## Task requirements
A. List the three things that, according to the article on procrastination below, people who are an exception to procrastination do.
B. In one to three sentences, explain why, according to the article on procrastination, we immediately don't want to do something we think is too boring, too hard or too long.
C. Decide whether each of these statements agrees with the article on procrastination. Answer yes or no for each one and quote the words that settle it.
(i) Donald Pippin teaches IB Psychology.
(ii) The blog waitbutwhy.com deals with procrastination and nothing else.
(iii) People with perfect grades and flawless motivation can still be affected by procrastination.

## Document text
•••
The psychology behind procrastination
The psychological side behind eat now, study later.
March 9, 2020
We all procrastinate, and we all are aware of it, yet we refuse to do something about it. Why is it so hard for us to find the motivation to get things done? Is it because we are being lazy? Is it because we don’t want to fail? The cause behind why we procrastinate is actually all in our heads, literally- it’s our brains.
I talked to Donald Pippin, the IB Psychology teacher, and he told me some very interesting things, some hard to swallow because of how much they relate to me.
Our brains are wired to make things as easy as possible. Have you ever heard the point a to point b metaphor? Well, it’s true. Our brain wants to take the fastest route from point a to point b: a straight line. So, if we think something is too boring, too hard or too long, we will immediately not want to do it because a straight line isn’t an option. There will be thinking involved and that’s why we convince ourselves that we will do it later, when in reality, we won’t.
If something is too long, it’s boring. If its too short, it’s unimportant. Why spend time thinking about things when you can mindlessly please your brain instead? So, have an essay to write, but also have hours of social media scrolling that has to be done? Guess which one is coming first.
However, there are some people who are an exception to procrastination- people who start their homework as soon as they get home, use every minute they have to study for that test or ace that quiz, delete every form of social media, knowing that they will get addicted. I can definitely think of a few, but even with their perfect grades and flawless motivation, procrastination can still affect them in some ways.
In this video, Tim Urban, co-founder of waitbutwhy.com (a blog that covers a variety of subjects including procrastination), goes into depth about the mind of a master procrastinator. He talks about how we should reflect and realize why we are procrastinating then try to fix the problem and the source. Here’s the link:
We as humans realize all the work we have done and feel like we deserve a break. But, instead of taking a short, 10 minute break, for example, we take a 60 minute break and blame it on the fact that “I lost track of time” or “I have been working for so long, I earned this break”.
•••
## Data provided
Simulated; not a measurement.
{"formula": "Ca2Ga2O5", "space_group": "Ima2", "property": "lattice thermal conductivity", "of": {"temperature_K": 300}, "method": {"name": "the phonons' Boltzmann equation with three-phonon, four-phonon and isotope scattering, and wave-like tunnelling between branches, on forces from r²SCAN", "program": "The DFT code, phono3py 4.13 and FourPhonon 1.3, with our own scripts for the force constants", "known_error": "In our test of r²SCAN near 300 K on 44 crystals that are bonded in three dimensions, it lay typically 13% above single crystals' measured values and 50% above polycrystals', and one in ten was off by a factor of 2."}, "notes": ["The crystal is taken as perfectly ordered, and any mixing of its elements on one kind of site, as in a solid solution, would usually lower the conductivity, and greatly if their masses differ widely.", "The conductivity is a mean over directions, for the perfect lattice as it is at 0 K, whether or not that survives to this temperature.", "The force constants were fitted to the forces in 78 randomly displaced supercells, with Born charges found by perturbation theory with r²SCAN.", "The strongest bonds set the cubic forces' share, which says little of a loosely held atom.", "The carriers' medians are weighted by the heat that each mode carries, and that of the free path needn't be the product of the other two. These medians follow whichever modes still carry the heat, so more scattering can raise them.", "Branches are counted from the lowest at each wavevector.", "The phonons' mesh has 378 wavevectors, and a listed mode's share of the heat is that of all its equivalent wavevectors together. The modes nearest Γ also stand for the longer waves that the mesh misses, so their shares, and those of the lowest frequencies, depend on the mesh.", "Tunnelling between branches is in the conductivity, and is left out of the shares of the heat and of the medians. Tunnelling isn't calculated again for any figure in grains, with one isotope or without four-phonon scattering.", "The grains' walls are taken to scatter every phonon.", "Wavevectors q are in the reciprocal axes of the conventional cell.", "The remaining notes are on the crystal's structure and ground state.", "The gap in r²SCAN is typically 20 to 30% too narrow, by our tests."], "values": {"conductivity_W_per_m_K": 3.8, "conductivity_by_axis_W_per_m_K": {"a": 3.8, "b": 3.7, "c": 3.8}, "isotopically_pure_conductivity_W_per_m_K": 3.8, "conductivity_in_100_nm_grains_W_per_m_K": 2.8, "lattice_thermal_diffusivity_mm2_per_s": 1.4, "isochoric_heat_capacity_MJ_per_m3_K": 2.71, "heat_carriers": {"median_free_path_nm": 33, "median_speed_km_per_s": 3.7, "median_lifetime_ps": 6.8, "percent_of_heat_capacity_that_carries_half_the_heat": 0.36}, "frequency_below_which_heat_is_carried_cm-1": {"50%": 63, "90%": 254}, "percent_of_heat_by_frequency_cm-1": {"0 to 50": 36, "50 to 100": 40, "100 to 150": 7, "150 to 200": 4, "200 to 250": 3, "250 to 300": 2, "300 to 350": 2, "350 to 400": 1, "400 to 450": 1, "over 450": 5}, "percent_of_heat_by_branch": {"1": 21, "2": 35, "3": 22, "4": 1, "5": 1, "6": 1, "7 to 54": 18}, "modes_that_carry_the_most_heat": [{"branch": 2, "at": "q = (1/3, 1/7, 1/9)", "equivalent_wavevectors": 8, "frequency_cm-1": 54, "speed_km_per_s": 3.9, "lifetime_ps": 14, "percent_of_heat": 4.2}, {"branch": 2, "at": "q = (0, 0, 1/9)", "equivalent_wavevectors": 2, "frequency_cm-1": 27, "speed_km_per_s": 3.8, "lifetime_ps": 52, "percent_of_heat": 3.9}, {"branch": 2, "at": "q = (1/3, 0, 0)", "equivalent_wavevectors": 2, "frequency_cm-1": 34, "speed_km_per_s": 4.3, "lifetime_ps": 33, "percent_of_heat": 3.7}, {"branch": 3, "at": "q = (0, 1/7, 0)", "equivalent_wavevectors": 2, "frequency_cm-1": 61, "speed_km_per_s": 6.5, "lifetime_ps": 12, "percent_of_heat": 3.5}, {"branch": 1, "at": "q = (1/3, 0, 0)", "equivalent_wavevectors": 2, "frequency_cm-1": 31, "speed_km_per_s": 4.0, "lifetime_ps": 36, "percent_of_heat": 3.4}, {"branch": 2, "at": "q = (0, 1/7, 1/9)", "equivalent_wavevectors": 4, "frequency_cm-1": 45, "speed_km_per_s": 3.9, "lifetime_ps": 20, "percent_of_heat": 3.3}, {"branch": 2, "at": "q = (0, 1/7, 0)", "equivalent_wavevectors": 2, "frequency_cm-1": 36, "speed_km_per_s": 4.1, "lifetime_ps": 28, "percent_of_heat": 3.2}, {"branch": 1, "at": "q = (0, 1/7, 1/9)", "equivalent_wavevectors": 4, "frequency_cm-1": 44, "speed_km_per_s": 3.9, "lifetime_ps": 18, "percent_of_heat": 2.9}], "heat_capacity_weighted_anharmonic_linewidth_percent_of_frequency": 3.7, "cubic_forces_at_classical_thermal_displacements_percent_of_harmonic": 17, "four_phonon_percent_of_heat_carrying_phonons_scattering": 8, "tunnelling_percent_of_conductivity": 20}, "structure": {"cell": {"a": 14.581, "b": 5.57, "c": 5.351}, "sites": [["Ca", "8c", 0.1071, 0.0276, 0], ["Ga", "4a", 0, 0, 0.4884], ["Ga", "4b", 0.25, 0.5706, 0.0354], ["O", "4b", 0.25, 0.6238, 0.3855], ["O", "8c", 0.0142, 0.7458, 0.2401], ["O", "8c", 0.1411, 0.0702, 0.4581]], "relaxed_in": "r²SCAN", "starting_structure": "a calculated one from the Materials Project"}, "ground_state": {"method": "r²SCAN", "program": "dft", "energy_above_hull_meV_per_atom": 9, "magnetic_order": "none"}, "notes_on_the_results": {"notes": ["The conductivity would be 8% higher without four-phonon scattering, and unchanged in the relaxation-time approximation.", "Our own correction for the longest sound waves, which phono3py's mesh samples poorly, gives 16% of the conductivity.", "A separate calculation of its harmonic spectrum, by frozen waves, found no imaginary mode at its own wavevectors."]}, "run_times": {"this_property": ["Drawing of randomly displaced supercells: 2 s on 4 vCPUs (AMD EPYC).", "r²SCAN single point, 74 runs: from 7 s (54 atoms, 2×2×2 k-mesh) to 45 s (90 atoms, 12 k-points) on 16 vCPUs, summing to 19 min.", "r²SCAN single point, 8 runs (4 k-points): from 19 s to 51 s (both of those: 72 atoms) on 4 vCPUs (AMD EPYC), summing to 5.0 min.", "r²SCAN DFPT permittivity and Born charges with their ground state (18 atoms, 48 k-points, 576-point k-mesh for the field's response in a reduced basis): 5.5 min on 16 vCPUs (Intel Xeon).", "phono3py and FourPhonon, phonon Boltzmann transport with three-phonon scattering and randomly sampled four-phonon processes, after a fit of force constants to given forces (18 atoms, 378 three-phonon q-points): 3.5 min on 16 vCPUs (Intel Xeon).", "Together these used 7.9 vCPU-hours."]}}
•••
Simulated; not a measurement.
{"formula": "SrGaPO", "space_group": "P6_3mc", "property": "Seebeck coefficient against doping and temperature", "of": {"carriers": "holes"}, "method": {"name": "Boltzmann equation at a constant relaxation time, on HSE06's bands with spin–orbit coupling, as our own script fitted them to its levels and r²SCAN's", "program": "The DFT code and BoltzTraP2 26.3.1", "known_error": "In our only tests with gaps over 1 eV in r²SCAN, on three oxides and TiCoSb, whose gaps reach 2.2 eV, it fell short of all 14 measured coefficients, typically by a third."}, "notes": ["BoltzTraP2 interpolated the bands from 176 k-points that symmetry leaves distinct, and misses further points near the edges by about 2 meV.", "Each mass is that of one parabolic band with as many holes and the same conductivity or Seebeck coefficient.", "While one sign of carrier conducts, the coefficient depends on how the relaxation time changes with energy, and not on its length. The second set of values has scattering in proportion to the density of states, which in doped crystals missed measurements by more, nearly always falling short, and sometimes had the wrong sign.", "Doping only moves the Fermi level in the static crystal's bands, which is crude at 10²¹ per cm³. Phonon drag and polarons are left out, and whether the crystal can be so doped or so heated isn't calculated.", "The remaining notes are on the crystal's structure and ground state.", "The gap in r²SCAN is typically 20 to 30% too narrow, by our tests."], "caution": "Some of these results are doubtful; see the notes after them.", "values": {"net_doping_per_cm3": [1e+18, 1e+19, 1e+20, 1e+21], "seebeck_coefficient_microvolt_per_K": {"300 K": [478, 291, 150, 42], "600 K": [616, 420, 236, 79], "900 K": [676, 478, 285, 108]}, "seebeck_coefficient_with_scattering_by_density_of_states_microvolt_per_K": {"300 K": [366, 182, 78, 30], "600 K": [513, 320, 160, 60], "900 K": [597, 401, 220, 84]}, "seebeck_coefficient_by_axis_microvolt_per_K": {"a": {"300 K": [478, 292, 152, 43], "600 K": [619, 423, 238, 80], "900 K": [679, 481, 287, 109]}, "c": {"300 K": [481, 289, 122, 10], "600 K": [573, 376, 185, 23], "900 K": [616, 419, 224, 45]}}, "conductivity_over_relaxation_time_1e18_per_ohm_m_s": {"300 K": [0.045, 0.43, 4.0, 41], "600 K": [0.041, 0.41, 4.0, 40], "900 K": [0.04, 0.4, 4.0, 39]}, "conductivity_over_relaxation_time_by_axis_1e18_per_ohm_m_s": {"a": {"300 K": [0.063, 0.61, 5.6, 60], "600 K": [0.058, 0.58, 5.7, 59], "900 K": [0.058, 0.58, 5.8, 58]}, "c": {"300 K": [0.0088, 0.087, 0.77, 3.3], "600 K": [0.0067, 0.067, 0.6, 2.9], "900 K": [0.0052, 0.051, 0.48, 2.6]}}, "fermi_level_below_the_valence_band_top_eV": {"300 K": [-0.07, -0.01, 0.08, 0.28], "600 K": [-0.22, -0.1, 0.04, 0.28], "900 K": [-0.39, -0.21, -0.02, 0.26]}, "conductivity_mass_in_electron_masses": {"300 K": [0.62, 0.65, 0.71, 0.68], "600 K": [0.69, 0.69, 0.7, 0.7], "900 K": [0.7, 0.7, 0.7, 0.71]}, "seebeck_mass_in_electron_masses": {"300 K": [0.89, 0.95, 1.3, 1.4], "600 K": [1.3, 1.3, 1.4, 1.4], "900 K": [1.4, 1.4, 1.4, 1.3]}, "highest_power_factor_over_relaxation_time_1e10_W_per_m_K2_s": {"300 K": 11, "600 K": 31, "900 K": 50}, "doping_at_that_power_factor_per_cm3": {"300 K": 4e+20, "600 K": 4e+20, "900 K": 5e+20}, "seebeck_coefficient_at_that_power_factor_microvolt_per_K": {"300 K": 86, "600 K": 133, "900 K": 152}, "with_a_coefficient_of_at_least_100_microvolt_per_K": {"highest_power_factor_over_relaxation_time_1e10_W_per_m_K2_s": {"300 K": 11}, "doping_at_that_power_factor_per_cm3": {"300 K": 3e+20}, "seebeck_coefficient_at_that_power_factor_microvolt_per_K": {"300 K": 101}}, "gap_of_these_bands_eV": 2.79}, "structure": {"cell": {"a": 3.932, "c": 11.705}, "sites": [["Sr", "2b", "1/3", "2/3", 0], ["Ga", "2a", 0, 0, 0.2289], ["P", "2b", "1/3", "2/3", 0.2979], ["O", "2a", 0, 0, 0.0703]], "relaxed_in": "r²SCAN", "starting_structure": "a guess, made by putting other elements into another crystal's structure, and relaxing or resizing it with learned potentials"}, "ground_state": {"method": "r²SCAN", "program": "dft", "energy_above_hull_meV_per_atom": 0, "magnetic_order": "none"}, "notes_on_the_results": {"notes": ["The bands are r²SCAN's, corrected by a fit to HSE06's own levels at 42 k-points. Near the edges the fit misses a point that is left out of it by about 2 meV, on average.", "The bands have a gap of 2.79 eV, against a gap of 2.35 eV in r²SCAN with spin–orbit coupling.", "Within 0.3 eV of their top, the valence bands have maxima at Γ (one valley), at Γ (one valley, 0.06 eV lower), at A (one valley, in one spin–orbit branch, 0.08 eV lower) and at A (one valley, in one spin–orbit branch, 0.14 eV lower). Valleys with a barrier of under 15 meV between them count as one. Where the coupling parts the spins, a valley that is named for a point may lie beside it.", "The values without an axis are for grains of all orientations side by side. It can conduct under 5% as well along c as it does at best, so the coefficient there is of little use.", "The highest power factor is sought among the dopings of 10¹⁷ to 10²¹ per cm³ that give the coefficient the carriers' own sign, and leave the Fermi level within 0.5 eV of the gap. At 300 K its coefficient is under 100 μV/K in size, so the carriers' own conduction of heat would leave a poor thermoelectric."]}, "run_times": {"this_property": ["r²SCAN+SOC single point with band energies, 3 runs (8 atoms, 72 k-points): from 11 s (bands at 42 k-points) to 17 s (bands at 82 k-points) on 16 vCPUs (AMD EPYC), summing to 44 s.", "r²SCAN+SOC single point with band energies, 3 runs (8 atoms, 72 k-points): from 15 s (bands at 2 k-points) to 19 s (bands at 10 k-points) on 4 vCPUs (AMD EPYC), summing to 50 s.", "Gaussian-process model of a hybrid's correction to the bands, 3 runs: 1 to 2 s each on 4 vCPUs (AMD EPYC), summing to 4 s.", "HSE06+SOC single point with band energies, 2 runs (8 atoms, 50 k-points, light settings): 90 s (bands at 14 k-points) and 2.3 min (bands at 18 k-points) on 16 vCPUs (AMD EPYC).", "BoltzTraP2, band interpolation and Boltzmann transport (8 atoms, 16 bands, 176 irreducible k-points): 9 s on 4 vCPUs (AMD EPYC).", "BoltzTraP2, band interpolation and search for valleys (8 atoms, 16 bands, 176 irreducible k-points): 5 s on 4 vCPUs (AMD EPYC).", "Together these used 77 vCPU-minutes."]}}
•••
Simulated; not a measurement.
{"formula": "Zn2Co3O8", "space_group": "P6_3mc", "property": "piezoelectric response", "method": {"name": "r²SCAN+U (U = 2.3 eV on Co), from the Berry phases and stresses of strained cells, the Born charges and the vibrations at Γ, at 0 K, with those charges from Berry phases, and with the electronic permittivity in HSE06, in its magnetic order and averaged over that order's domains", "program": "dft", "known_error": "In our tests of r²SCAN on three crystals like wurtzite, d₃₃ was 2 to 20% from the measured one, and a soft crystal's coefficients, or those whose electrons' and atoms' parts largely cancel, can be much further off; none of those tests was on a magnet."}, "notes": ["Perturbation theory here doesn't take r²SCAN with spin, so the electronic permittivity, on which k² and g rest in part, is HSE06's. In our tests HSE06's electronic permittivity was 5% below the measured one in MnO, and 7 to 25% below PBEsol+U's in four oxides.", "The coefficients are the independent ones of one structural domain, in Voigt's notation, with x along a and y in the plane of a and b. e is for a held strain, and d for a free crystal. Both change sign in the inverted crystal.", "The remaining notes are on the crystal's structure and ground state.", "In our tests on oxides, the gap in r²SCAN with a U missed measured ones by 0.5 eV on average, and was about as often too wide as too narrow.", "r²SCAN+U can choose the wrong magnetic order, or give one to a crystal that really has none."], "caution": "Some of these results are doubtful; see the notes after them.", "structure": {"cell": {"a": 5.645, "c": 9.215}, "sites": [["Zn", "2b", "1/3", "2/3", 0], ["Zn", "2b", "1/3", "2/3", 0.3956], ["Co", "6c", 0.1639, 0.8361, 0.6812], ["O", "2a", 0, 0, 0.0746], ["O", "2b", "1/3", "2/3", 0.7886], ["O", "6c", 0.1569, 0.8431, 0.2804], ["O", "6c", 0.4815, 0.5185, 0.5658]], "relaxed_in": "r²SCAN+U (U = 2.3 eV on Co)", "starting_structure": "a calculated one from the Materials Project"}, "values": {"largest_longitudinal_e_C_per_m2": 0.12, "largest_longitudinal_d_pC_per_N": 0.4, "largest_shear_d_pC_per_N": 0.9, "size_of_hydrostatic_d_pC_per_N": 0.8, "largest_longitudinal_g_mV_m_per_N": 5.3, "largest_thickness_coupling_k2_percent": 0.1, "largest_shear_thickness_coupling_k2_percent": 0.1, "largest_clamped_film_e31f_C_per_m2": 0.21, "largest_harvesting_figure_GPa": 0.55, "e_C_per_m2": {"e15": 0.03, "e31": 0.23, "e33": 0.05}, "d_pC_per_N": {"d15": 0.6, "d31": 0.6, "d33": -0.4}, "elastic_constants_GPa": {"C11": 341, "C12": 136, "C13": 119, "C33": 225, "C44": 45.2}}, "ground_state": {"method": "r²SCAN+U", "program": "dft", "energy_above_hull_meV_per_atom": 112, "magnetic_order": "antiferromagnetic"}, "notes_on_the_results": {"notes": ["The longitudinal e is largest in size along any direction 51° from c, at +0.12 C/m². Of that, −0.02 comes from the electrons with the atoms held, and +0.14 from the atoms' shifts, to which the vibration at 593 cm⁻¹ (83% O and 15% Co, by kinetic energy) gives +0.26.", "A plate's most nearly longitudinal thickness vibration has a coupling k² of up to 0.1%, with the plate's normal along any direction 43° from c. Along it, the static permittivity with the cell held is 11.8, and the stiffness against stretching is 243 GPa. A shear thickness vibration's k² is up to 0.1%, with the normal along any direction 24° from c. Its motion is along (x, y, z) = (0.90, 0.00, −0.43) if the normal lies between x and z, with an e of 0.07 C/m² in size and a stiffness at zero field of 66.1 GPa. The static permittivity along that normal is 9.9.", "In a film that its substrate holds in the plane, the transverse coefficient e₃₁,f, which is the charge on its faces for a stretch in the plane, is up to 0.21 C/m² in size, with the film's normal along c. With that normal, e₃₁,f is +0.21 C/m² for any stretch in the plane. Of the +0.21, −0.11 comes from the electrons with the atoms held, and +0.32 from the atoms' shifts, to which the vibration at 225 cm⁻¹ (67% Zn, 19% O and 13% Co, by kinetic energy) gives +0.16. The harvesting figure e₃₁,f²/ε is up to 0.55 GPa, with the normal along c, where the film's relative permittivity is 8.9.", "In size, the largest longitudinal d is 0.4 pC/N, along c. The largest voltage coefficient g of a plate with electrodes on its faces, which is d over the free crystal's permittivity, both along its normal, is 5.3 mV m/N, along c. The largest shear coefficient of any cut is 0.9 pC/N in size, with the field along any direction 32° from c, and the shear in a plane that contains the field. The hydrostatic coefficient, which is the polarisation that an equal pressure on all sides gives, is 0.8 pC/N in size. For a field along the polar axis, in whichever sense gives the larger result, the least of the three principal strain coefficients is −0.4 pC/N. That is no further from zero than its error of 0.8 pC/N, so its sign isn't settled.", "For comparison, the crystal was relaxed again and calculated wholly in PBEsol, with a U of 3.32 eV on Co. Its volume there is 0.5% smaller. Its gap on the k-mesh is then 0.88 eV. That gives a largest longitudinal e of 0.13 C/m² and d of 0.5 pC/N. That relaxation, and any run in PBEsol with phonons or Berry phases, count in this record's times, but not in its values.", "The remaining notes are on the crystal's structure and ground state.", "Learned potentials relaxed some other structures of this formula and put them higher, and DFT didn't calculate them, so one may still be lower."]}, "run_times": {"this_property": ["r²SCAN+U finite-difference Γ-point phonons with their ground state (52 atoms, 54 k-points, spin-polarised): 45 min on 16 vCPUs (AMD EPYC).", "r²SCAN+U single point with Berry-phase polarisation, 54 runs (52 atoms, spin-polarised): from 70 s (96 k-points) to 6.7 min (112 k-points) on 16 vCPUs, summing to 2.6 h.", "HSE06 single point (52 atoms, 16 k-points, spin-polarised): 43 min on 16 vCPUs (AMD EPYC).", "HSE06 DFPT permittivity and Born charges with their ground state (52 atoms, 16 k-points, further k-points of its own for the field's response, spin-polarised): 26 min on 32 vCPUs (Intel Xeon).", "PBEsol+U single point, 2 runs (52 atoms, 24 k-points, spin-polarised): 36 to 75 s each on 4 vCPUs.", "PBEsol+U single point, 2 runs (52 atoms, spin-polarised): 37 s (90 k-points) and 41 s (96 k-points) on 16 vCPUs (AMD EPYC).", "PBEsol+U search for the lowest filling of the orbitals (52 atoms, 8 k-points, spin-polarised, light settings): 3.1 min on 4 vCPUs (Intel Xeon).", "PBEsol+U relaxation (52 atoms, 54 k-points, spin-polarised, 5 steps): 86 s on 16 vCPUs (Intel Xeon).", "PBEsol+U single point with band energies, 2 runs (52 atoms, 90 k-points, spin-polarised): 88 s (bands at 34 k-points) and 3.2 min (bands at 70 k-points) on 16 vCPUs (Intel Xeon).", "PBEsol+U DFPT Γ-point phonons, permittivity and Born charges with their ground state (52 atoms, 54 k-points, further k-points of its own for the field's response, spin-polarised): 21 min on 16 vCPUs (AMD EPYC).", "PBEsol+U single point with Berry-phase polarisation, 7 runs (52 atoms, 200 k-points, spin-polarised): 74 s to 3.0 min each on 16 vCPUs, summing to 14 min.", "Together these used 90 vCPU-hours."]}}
•••
## Solutions to the problems
A.
- They start their homework as soon as they get home.
- They use every minute they have to study for that test or ace that quiz.
- They delete every form of social media, knowing that they will get addicted.

B. Our brains are wired to make things as easy as possible and want to take the fastest route from point a to point b, which is a straight line. When something seems too boring, too hard or too long, a straight line isn't an option, so we immediately don't want to do it.

C.
(i) Yes: "Donald Pippin, the IB Psychology teacher"
(ii) No: "a blog that covers a variety of subjects including procrastination"
(iii) Yes: "even with their perfect grades and flawless motivation, procrastination can still affect them in some ways"